**WORK INSTRUCTION**.
Using the passage about the hearing on Hoppins's dog, answer these questions:
1. What sentence did Hoppins receive in October?
2. Who called Bruce Bettis to testify?
3. Where does Hoppins now live?

**PASSAGE**.
*-*-*

Hoppins, who was sentenced in October to five days in jail and a year of probation, voluntarily terminated her property rights to two of the dogs, according to court records.
And Friday’s hearing focused on the third dog.
Two witnesses including Hoppins testified during the hearing.
The first witness, Bruce Bettis, was called to testify by Assistant County Attorney Sherri Becker. Bettis is a professional dog trainer who performed a behavioral assessment of Coco.
He said the dog exhibited overwhelming fear of people. He testified that he suspected the dog’s behavior would worsen if it was returned to its old environment.
The final witness was Hoppins, who was called to testify by her attorney, Benjamin Casad.
“If my dog was brought in here right now, she would race to get to me,” Hoppins said.
Hoppins, who now lives in De Soto, acknowledged that during May and June she “slacked off” in terms of caring for her dogs as much as she should. But she said events in her life had turned it upside down. She said her life now is much more stable.
Sundby said he believes Hoppins cares for the dog and wants it to be happy. But the judge said he finds that Hoppins lacks the ability to provide basic care for the animal.
And the judge said returning the dog to Hoppins could reverse the progress that’s been seen in the animal’s health and behavior.

*-*-*

**SUPPLIED INFORMATION**.
Calculated properties

transition-state theory on rev-vdW-DF2//r²SCAN+rVV10 predicts that the reaction O-H* + Hf(OiPr)4 → O-Hf(OiPr)3* + iPrOH (Hf(OiPr)4 = tetraisopropoxohafnium) on amorphous SiO2 with 4.1 OH per nm² (1.45 nm² cell, gas at 10 Pa) (remark: this method missed its lab check on sticking probabilities; a lower path may exist; one patch of a glass that a learned potential made; the slab has a lower form) has an Arrhenius E_a of the reaction from the adsorbed state at 250 °C of 0.28 eV, a log10 of the surface reaction rate constant relative to the adsorbed state, k in s⁻¹, T = 250 °C of 9.5, a log10 k_r (reverse reaction, k_r in s⁻¹) at 250 °C of 5.8 and a log10 of the reactive sticking coefficient at 250 °C of 0.0.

*-*-*

**ANSWER AREA**.
1. Five days in jail and a year of probation.
2. Assistant County Attorney Sherri Becker.
3. De Soto.